While your intentions are sincere, the numbers cited by Sinkspur would constitute more than 10 extra minutes. While I do not favor EEMs, it is apparent that a shrinking priesthood requires the assistance of 'deacons'.
A personal note. Please DO NOT misconstrue this for anything other than the charitable comment in which it is being given. It is an 'observation', not a 'judgement'!
Over the 40 year span following VCII, I accepted the changes in the liturgy. Initially, it was very difficult to take communion from a woman whose hands were dripping with jewelry and doused with perfume. It flew in the face of all that I had been taught by the good nuns in catholic school and was imbued in me, prior to VCII. Alas, I was and am still not in the postion of judging the work of the Holy Spirit, and went along with all of this.
Now that I am in a church where communion is by intinction and on the tongue, I am in a unique position to reflect on the 'Real Presence' in the Eucharist. Receiving that intinctured host on my tongue each week from the hands of an ordained priest, is a humbling experience. We place our trust in this priest that the host and wine are validly consecrated, while giving ourselves entirely over to our Lord, through His servant.
Recently, a RC family attended our liturgy. One of their children was overheard reacting to this experience. She was most perturbed at not being able to "receive in the hand". Initially, that struck me strange. On closer reflection, however, it seemed to me that what she was exhibiting was a "loss". Please bear with me on this!
During our infancy, we rely on others to feed us. Once we have mastered that ability, we have gained a new skill - the ability to feed ourselves. As senior citizens approach their very golden years, one of their greatest fears is the loss of that skill. They don't want to be dependent on others to feed them.
Perhaps I have read more into this situation than is true. It does seem to me, even watching the Mass on EWTN, that many catholics now 'want' to feed themselves.
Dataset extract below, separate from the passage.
* Cd2As2PI (C2/c): ML-HSE06 hybrid DFT estimated band-gap energy 1.55 eV
* CeS₃Sr (#11): ML-HSE06 hybrid DFT estimated band-gap energy 1.79 eV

Those who were born after VCII have never experienced any other form of receiving communion. For them, the notion of entrusting themselves to a priest to administer communion, is an alien concept.
My comments are not intended to persuade the discussion in one direction or the other. Rather, they are intended as a simple 'commentary', a 'reflection' on what I have witnessed and experienced.
Personally, I would rather spend 2 hours in line to receive the intinctured host from a priest, than to take communion in the hand from an EEM. That is a personal choice; one that I can now make. It is indeed tragic that a younger generation of catholics has been 'encouraged' to receive in the hand and not on the tongue.
Another excellent point which you brought up in that post: one can hardly 'feed himself' Eternal Life.
That's part of the reason that only the Ordained were allowed to touch and dispense the Sacred Species.